What you should do: Could you return the full listing, every line exactly as given?

Data extract:
____

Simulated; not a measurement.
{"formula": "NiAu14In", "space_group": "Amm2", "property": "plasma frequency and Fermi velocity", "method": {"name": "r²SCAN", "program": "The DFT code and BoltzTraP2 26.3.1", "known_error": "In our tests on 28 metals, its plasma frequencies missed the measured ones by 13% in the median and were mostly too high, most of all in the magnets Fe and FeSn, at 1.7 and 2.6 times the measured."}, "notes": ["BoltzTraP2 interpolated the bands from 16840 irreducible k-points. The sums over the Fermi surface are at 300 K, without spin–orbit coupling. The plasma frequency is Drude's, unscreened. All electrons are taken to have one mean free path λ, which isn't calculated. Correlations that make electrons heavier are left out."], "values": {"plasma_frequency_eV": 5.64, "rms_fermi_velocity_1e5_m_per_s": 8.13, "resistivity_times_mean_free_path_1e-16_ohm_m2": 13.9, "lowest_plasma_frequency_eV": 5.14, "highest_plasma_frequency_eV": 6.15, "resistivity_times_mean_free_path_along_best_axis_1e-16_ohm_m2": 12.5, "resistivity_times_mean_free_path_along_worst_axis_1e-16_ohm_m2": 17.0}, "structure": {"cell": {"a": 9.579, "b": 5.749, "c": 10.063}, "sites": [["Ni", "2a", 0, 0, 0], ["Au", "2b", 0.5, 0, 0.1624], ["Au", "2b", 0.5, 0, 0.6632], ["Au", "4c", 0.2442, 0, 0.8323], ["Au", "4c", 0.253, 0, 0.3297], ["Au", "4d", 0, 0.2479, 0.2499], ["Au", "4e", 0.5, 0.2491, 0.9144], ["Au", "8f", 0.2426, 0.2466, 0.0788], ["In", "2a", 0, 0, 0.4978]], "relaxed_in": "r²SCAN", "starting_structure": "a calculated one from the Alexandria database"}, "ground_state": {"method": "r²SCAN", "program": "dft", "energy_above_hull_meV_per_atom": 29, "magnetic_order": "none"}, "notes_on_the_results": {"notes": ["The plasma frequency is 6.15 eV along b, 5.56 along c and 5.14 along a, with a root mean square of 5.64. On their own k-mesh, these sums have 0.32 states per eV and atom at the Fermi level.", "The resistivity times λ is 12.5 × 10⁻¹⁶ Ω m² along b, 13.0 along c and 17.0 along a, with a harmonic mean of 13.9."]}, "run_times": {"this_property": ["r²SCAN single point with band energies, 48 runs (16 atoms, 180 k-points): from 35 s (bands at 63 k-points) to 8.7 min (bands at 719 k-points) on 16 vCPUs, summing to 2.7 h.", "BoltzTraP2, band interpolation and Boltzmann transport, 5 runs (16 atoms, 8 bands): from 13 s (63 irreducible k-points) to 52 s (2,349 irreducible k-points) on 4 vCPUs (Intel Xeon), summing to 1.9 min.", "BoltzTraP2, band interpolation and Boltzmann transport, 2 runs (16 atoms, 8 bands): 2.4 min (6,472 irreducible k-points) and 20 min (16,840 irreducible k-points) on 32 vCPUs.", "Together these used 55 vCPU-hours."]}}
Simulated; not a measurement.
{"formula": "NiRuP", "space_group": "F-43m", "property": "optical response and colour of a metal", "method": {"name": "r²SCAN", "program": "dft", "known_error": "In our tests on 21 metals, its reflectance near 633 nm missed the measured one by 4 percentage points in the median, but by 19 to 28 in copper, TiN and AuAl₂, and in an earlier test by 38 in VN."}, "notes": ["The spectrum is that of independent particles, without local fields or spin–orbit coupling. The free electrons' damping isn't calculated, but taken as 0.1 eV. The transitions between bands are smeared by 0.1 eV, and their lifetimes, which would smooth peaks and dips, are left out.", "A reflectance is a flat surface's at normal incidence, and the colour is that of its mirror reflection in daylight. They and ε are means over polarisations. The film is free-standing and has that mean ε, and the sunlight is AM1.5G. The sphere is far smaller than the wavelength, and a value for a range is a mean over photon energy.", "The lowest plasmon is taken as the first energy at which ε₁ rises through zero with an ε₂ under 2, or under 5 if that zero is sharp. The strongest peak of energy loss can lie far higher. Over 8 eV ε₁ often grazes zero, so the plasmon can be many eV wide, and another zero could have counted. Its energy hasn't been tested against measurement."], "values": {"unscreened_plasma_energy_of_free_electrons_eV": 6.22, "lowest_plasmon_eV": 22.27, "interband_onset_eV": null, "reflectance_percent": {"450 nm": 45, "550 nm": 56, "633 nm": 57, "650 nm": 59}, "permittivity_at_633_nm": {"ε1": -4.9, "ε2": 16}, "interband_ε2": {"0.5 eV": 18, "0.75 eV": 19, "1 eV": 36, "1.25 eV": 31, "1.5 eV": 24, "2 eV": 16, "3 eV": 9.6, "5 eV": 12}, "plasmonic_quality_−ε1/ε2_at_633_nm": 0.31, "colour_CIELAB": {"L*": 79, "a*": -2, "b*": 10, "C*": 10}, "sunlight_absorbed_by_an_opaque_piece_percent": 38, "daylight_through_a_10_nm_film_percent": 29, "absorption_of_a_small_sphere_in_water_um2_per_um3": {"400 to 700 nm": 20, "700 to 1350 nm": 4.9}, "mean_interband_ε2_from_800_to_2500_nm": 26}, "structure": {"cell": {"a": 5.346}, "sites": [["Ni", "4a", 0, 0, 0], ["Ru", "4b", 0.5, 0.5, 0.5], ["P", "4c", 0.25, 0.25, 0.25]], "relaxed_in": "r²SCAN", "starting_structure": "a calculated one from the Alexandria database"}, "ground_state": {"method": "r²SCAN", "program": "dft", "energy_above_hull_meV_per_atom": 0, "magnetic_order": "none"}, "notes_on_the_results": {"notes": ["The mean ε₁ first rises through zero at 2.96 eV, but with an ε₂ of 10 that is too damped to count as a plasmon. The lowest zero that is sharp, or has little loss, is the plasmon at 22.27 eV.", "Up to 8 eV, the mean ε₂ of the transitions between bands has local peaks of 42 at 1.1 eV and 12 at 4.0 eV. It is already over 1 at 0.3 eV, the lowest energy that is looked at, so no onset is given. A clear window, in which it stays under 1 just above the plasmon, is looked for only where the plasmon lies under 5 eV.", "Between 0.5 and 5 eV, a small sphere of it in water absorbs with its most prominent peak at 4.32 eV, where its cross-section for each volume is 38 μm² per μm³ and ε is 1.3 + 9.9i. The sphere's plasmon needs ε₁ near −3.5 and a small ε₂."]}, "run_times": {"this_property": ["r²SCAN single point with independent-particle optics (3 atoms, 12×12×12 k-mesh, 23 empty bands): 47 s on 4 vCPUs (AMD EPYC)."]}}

____

Result for this task:
Simulated; not a measurement.
{"formula": "NiAu14In", "space_group": "Amm2", "property": "plasma frequency and Fermi velocity", "method": {"name": "r²SCAN", "program": "The DFT code and BoltzTraP2 26.3.1", "known_error": "In our tests on 28 metals, its plasma frequencies missed the measured ones by 13% in the median and were mostly too high, most of all in the magnets Fe and FeSn, at 1.7 and 2.6 times the measured."}, "notes": ["BoltzTraP2 interpolated the bands from 16840 irreducible k-points. The sums over the Fermi surface are at 300 K, without spin–orbit coupling. The plasma frequency is Drude's, unscreened. All electrons are taken to have one mean free path λ, which isn't calculated. Correlations that make electrons heavier are left out."], "values": {"plasma_frequency_eV": 5.64, "rms_fermi_velocity_1e5_m_per_s": 8.13, "resistivity_times_mean_free_path_1e-16_ohm_m2": 13.9, "lowest_plasma_frequency_eV": 5.14, "highest_plasma_frequency_eV": 6.15, "resistivity_times_mean_free_path_along_best_axis_1e-16_ohm_m2": 12.5, "resistivity_times_mean_free_path_along_worst_axis_1e-16_ohm_m2": 17.0}, "structure": {"cell": {"a": 9.579, "b": 5.749, "c": 10.063}, "sites": [["Ni", "2a", 0, 0, 0], ["Au", "2b", 0.5, 0, 0.1624], ["Au", "2b", 0.5, 0, 0.6632], ["Au", "4c", 0.2442, 0, 0.8323], ["Au", "4c", 0.253, 0, 0.3297], ["Au", "4d", 0, 0.2479, 0.2499], ["Au", "4e", 0.5, 0.2491, 0.9144], ["Au", "8f", 0.2426, 0.2466, 0.0788], ["In", "2a", 0, 0, 0.4978]], "relaxed_in": "r²SCAN", "starting_structure": "a calculated one from the Alexandria database"}, "ground_state": {"method": "r²SCAN", "program": "dft", "energy_above_hull_meV_per_atom": 29, "magnetic_order": "none"}, "notes_on_the_results": {"notes": ["The plasma frequency is 6.15 eV along b, 5.56 along c and 5.14 along a, with a root mean square of 5.64. On their own k-mesh, these sums have 0.32 states per eV and atom at the Fermi level.", "The resistivity times λ is 12.5 × 10⁻¹⁶ Ω m² along b, 13.0 along c and 17.0 along a, with a harmonic mean of 13.9."]}, "run_times": {"this_property": ["r²SCAN single point with band energies, 48 runs (16 atoms, 180 k-points): from 35 s (bands at 63 k-points) to 8.7 min (bands at 719 k-points) on 16 vCPUs, summing to 2.7 h.", "BoltzTraP2, band interpolation and Boltzmann transport, 5 runs (16 atoms, 8 bands): from 13 s (63 irreducible k-points) to 52 s (2,349 irreducible k-points) on 4 vCPUs (Intel Xeon), summing to 1.9 min.", "BoltzTraP2, band interpolation and Boltzmann transport, 2 runs (16 atoms, 8 bands): 2.4 min (6,472 irreducible k-points) and 20 min (16,840 irreducible k-points) on 32 vCPUs.", "Together these used 55 vCPU-hours."]}}
Simulated; not a measurement.
{"formula": "NiRuP", "space_group": "F-43m", "property": "optical response and colour of a metal", "method": {"name": "r²SCAN", "program": "dft", "known_error": "In our tests on 21 metals, its reflectance near 633 nm missed the measured one by 4 percentage points in the median, but by 19 to 28 in copper, TiN and AuAl₂, and in an earlier test by 38 in VN."}, "notes": ["The spectrum is that of independent particles, without local fields or spin–orbit coupling. The free electrons' damping isn't calculated, but taken as 0.1 eV. The transitions between bands are smeared by 0.1 eV, and their lifetimes, which would smooth peaks and dips, are left out.", "A reflectance is a flat surface's at normal incidence, and the colour is that of its mirror reflection in daylight. They and ε are means over polarisations. The film is free-standing and has that mean ε, and the sunlight is AM1.5G. The sphere is far smaller than the wavelength, and a value for a range is a mean over photon energy.", "The lowest plasmon is taken as the first energy at which ε₁ rises through zero with an ε₂ under 2, or under 5 if that zero is sharp. The strongest peak of energy loss can lie far higher. Over 8 eV ε₁ often grazes zero, so the plasmon can be many eV wide, and another zero could have counted. Its energy hasn't been tested against measurement."], "values": {"unscreened_plasma_energy_of_free_electrons_eV": 6.22, "lowest_plasmon_eV": 22.27, "interband_onset_eV": null, "reflectance_percent": {"450 nm": 45, "550 nm": 56, "633 nm": 57, "650 nm": 59}, "permittivity_at_633_nm": {"ε1": -4.9, "ε2": 16}, "interband_ε2": {"0.5 eV": 18, "0.75 eV": 19, "1 eV": 36, "1.25 eV": 31, "1.5 eV": 24, "2 eV": 16, "3 eV": 9.6, "5 eV": 12}, "plasmonic_quality_−ε1/ε2_at_633_nm": 0.31, "colour_CIELAB": {"L*": 79, "a*": -2, "b*": 10, "C*": 10}, "sunlight_absorbed_by_an_opaque_piece_percent": 38, "daylight_through_a_10_nm_film_percent": 29, "absorption_of_a_small_sphere_in_water_um2_per_um3": {"400 to 700 nm": 20, "700 to 1350 nm": 4.9}, "mean_interband_ε2_from_800_to_2500_nm": 26}, "structure": {"cell": {"a": 5.346}, "sites": [["Ni", "4a", 0, 0, 0], ["Ru", "4b", 0.5, 0.5, 0.5], ["P", "4c", 0.25, 0.25, 0.25]], "relaxed_in": "r²SCAN", "starting_structure": "a calculated one from the Alexandria database"}, "ground_state": {"method": "r²SCAN", "program": "dft", "energy_above_hull_meV_per_atom": 0, "magnetic_order": "none"}, "notes_on_the_results": {"notes": ["The mean ε₁ first rises through zero at 2.96 eV, but with an ε₂ of 10 that is too damped to count as a plasmon. The lowest zero that is sharp, or has little loss, is the plasmon at 22.27 eV.", "Up to 8 eV, the mean ε₂ of the transitions between bands has local peaks of 42 at 1.1 eV and 12 at 4.0 eV. It is already over 1 at 0.3 eV, the lowest energy that is looked at, so no onset is given. A clear window, in which it stays under 1 just above the plasmon, is looked for only where the plasmon lies under 5 eV.", "Between 0.5 and 5 eV, a small sphere of it in water absorbs with its most prominent peak at 4.32 eV, where its cross-section for each volume is 38 μm² per μm³ and ε is 1.3 + 9.9i. The sphere's plasmon needs ε₁ near −3.5 and a small ε₂."]}, "run_times": {"this_property": ["r²SCAN single point with independent-particle optics (3 atoms, 12×12×12 k-mesh, 23 empty bands): 47 s on 4 vCPUs (AMD EPYC)."]}}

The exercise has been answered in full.